Hi,
I have created a custom analyzer to recognize special characters in my files such as @,-, /, etc
Here is my custom analyzer when i am creating the index:
PUT /s3/
{
"settings": {
"index": {
"number_of_shards": 1,
"number_of_replicas": 1
},
"analysis": {
"analyzer": {
"my_analyzer": {
"type": "custom",
"filter": [
"lowercase"
],
"tokenizer": "whitespace"
}
}
}
},
"mappings": {
"dynamic": true,
"properties": {
"file": {
"properties": {
"filename": {
"type": "keyword",
"store": true
}
}
},
"content": {
"type": "text",
"analyzer": "my_analyzer"
}
}
}
}
Then I am running fsCrawler to index all files in the folder with custom analyzer.

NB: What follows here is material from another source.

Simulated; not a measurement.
{"formula": "MnIn4SnS8", "space_group": "R3m", "property": "surface energy and work function", "of": {"face": "(1 0 -1 1)", "terminations": ["In, with Sn at 0.13 Å beneath it as cut", "In, with 4 S at 0.86 Å beneath it as cut"]}, "method": {"name": "r²SCAN on a slab", "program": "dft", "known_error": "In our r²SCAN tests on four faces of Fe and Ni, work functions were 0.25 to 1.0 eV too low, and Fe's mean surface energy matched measurement; other magnets' are untested."}, "notes": ["The slab was started in the crystal's magnetic order, and no other was tried at the face.", "The surface stress is rough: in our test on one face of a metal, it went from 0.8 to 1.9 N/m with the mesh and the thickness.", "The moments are sizes, for each element's outermost atoms, however deep those lie. Each is within a sphere whose radius is about 0.4 of its atom's shortest bond, so a change in that bond at the face changes the value by that alone.", "The cut breaks 7.8 In–S (2.55 to 2.70 Å), 1.9 In–Sn (3.20 Å) and 1.9 Sn–S (2.58 Å) bonds per nm², besides 3.9 Sn–S (3.32 Å) contacts, for the two new faces together.", "The slab's two sides differ, so its energy and stress are their means, and any pair of numbers is in the order of the terminations.", "The slab is bare and stoichiometric. A learned potential (PET-OMat) chose its cut and starting positions, from which r²SCAN relaxed it, with its middle held. A reconstruction may have been missed, and no other thickness was tried.", "The values leave out spin–orbit coupling.", "The remaining notes are on the crystal's structure and ground state.", "Without a U, r²SCAN can turn an insulating sulfide or selenide with moments into a metal, as r²SCAN did GaV₄S₈ in our tests, though most such metals had no gap in HSE06 either.", "r²SCAN can give a metal moments that are too large, or that the real one lacks, and can choose the wrong order."], "caution": "Some of these results are doubtful; see the notes after them.", "values": {"mean_surface_energy_J_per_m2": 0.4, "work_function_eV": [4.24, 6.1], "mean_tensile_surface_stress_averaged_over_directions_N_per_m": 0.9, "outer_atoms_move_out_from_slab_middle_A": [{"In": -0.11}, {"In": -1.3}], "moment_within_spheres_of_topmost_atoms_μB": [{"Mn": 4.32}, {"Mn": 3.86}], "their_moment_within_spheres_in_the_crystal_μB": [{"Mn": 4.28}, {"Mn": 4.28}]}, "structure": {"cell": {"a": 7.693, "c": 18.889}, "sites": [["Mn", "3a", 0, 0, 0], ["In", "3a", 0, 0, 0.3669], ["In", "9b", 0.1572, 0.8428, 0.8292], ["Sn", "3a", 0, 0, 0.5362], ["S", "3a", 0, 0, 0.2329], ["S", "3a", 0, 0, 0.7519], ["S", "9b", 0.1537, 0.8463, 0.0807], ["S", "9b", 0.1816, 0.8184, 0.5836]], "relaxed_in": "r²SCAN", "starting_structure": "a calculated one from the Alexandria database", "slab": {"atoms": 28, "thickness_A": 12.6, "surface_cell": {"a": 7.71, "b": 7.71, "gamma": 120.1}}}, "ground_state": {"method": "r²SCAN", "program": "dft", "energy_above_hull_meV_per_atom": 64, "magnetic_order": "ferromagnetic", "kind_of_order_is_decided_in_this_method": false}, "notes_on_the_results": {"notes": ["Relaxing moves In atoms by up to 1.3 Å, so the values are of a face that has rearranged, and may no longer end as it was cut.", "The atoms of so soft a crystal can stay where the learned potential left them, with forces under the limit, so the outer atoms' moves are unsure.", "Another cut of this face gives 0.41 J/m², as the mean of its two sides.", "The remaining notes are on the crystal's structure and ground state.", "The crystal's relaxation moved far from the starting structure.", "The magnetic order is undecided, since the orders that were compared may have ended in different structures or states."]}, "run_times": {"this_property": ["The learned potential PET-OMat, first guess at the structure, which DFT may not use (14 atoms): 8 s on 4 vCPUs (Intel Xeon).", "The learned potential PET-OMat, screening and relaxations of candidate slabs, 3 runs (at most 96 atoms): from 82 s (1 face) to 4.1 min (12 faces) on 16 vCPUs (AMD EPYC), summing to 7.2 min.", "r²SCAN relaxation in a fixed cell, 6 runs (spin-polarised, cell with vacuum): from 66 s (28 atoms, 25 k-points, 7 steps) to 4.7 min (56 atoms, 15 k-points, 6 steps) on 16 vCPUs, summing to 16 min.", "r²SCAN single point, 11 runs (spin-polarised): from 43 s (28 atoms, 64 k-points, cell with vacuum) to 6.8 min (56 atoms, 64 k-points, cell with vacuum) on 16 vCPUs, summing to 35 min.", "r²SCAN single point with band energies (28 atoms, 64 k-points, bands at 13 k-points, spin-polarised, cell with vacuum): 94 s on 16 vCPUs (AMD EPYC).", "Together these used 16 vCPU-hours.", "These runs were for 6 cuts of its faces together."]}}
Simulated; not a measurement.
{"formula": "Y6ZnGe2S14", "space_group": "P3", "property": "orbital make-up of the electronic states", "method": {"name": "r²SCAN, with Löwdin's projections of the states", "program": "our DFT code", "known_error": "In our tests on 61 crystals, our DFT code and VASP agreed within 0.05 eV on a centre and 1 point on a share nine times in ten, but another choice of orbitals often changes a share by 10 to 60% of itself, and typically moves a centre by 0.1 eV, or by 0.3 for an early metal's d and 0.7 for a metal's p."}, "notes": ["Our DFT code projects the states on free atoms' orbitals, made orthogonal by Löwdin's method, and our own script averages over energy, so counts and shares are approximate.", "A shell's centre is the mean energy of the middle 80% of its filled states, over all its element's atoms, and its marks are the means around their 10% and 90% points. Its count includes its share of the bonds, so a formally empty shell has one too.", "In our tests against measurement (in arXiv:1505.05245 and arXiv:2007.11150), r²SCAN put the d states of Zn and Cd 1.6 to 3.2 eV too high.", "Energies are from the valence-band top, and states are counted down to −17 eV. A shell may have gaps between its marks, so its centre is a mean and needn't be a level. Weight in a distant band can pull a mark far out, and the centre too.", "The shares of the highest filled and the lowest empty state are means over any states that are degenerate with them. Those within 0.3 eV can differ, since a flatter band nearby can outweigh that state.", "The rest of the states lies in shells that aren't named, such as most elements' outer s, or in no orbital, as between the atoms. Most metals' empty p shells aren't projected on, so their neighbours' counts and shares take in part of that weight.", "The d shell of Y is wide enough to take in part of the neighbours' states, so its weight in the filled states can be too high.", "The remaining notes are on the crystal's structure and ground state.", "The gap in r²SCAN is typically 20 to 30% too narrow, by our tests."], "values": {"filled_shells": {"Y 4d": {"electrons_per_atom": 1.7, "centre_eV": null, "lower_mark_eV": null, "upper_mark_eV": -1.0}, "Zn 3d": {"electrons_per_atom": 10.0, "centre_eV": -6.09, "lower_mark_eV": -6.2, "upper_mark_eV": -5.7}, "Ge 4s": {"electrons_per_atom": 1.2, "centre_eV": -10.02, "lower_mark_eV": -14.2, "upper_mark_eV": -6.1}, "Ge 4p": {"electrons_per_atom": 2.2, "centre_eV": null, "lower_mark_eV": null, "upper_mark_eV": -2.4}, "S 3p": {"electrons_per_atom": 4.7, "centre_eV": -2.21, "lower_mark_eV": -4.5, "upper_mark_eV": -0.6}}, "shares_within_0.3_eV_of_the_valence_band_top_percent": {"S 3p": 90, "Y 4d": 6, "Zn 3d": 1, "the rest": 2}, "shares_within_0.3_eV_of_the_conduction_band_bottom_percent": {"S 3p": 32, "Y 4d": 31, "Ge 4s": 23, "Ge 4p": 2, "the rest": 13}, "shares_of_the_highest_filled_state_percent": {"S 3p": 94, "Y 4d": 4, "Zn 3d": 1, "the rest": 2}, "shares_of_the_lowest_empty_state_percent": {"S 3p": 33, "Ge 4s": 26, "Y 4d": 22, "Ge 4p": 2, "the rest": 16}}, "structure": {"cell": {"a": 9.746, "c": 5.917}, "sites": [["Y", "3d", 0.1428, 0.3592, 0], ["Y", "3d", 0.3591, 0.2178, 0.5086], ["Zn", "1a", 0, 0, 0.2921], ["Ge", "1b", "1/3", "2/3", 0.4222], ["Ge", "1c", "2/3", "1/3", 0.9335], ["S", "1b", "1/3", "2/3", 0.7943], ["S", "1c", "2/3", "1/3", 0.3043], ["S", "3d", 0.1015, 0.251, 0.5592], ["S", "3d", 0.0963, 0.5727, 0.2647], ["S", "3d", 0.2483, 0.1457, 0.0785], ["S", "3d", 0.5227, 0.0965, 0.7744]], "relaxed_in": "r²SCAN", "starting_structure": "a calculated one from the Materials Project"}, "ground_state": {"method": "r²SCAN", "program": "our DFT code", "energy_above_hull_meV_per_atom": 11, "magnetic_order": "none"}, "notes_on_the_results": {"notes": ["Part of Y 4d lies far down, among the s bands, which pull its lower mark down to −11.8 eV, and can pull its centre too, which comes out at −3.46 eV, so neither is given as a value.", "Part of Ge 4p lies far down, among the s bands, which pull its lower mark down to −12.6 eV, and can pull its centre too, which comes out at −6.54 eV, so neither is given as a value."]}, "run_times": {"this_property": ["Our DFT code, r²SCAN single point with density of states (23 atoms, 45 k-points, 490-point k-mesh for the density of states): 75 s on 16 vCPUs (AMD EPYC)."]}}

But when I the search query with regular expression as input, only few files are showing the correct highlight content, other files hit content is partial.
For example:
my input term = [0-9]{3}-[0-9]{2}-[0-9]{4}
Python code:
s = Search(using=client, index="s3").query("regexp", content=pattern)
s = s.highlight('content')
for hit in s.scan():
hit_dict = hit.to_dict()
hit_dict['meta'] = hit.meta.to_dict()
print('{} {} {} {}'.format(format(hit_dict['meta']['index'], hit_dict['file']['filename'], hit_dict['meta']['highlight']['content']))
In the ouput I see:
s3 biopicsbcd.csv ['Avildsen\t1\tLane Frost\tAthlete\tUnknown\t\t0\tMale\tLuke Perry\t\tJeh-1341
<em>324-55-2633</em>25#gjw\n\t84 Charing Cross']
s3 beauty212bcd.csv ['sfnkjn241@outo.ogt\n\t7.96\t35\t0\t1\t0\t1\t0\t0\t10\t4\t1-2-1827 21/23/2243\n\t11.57\t38\t0\t1\t0\t0\t1\t1\t16\t3\tJeh-1341 `<em>324</em>`']
Both files have exact same SSN, but one is highlighted fully another is highlighted partially.
Could you please tell me, is this because of my custom analyzer or is it a highlighter issue?
-Lisa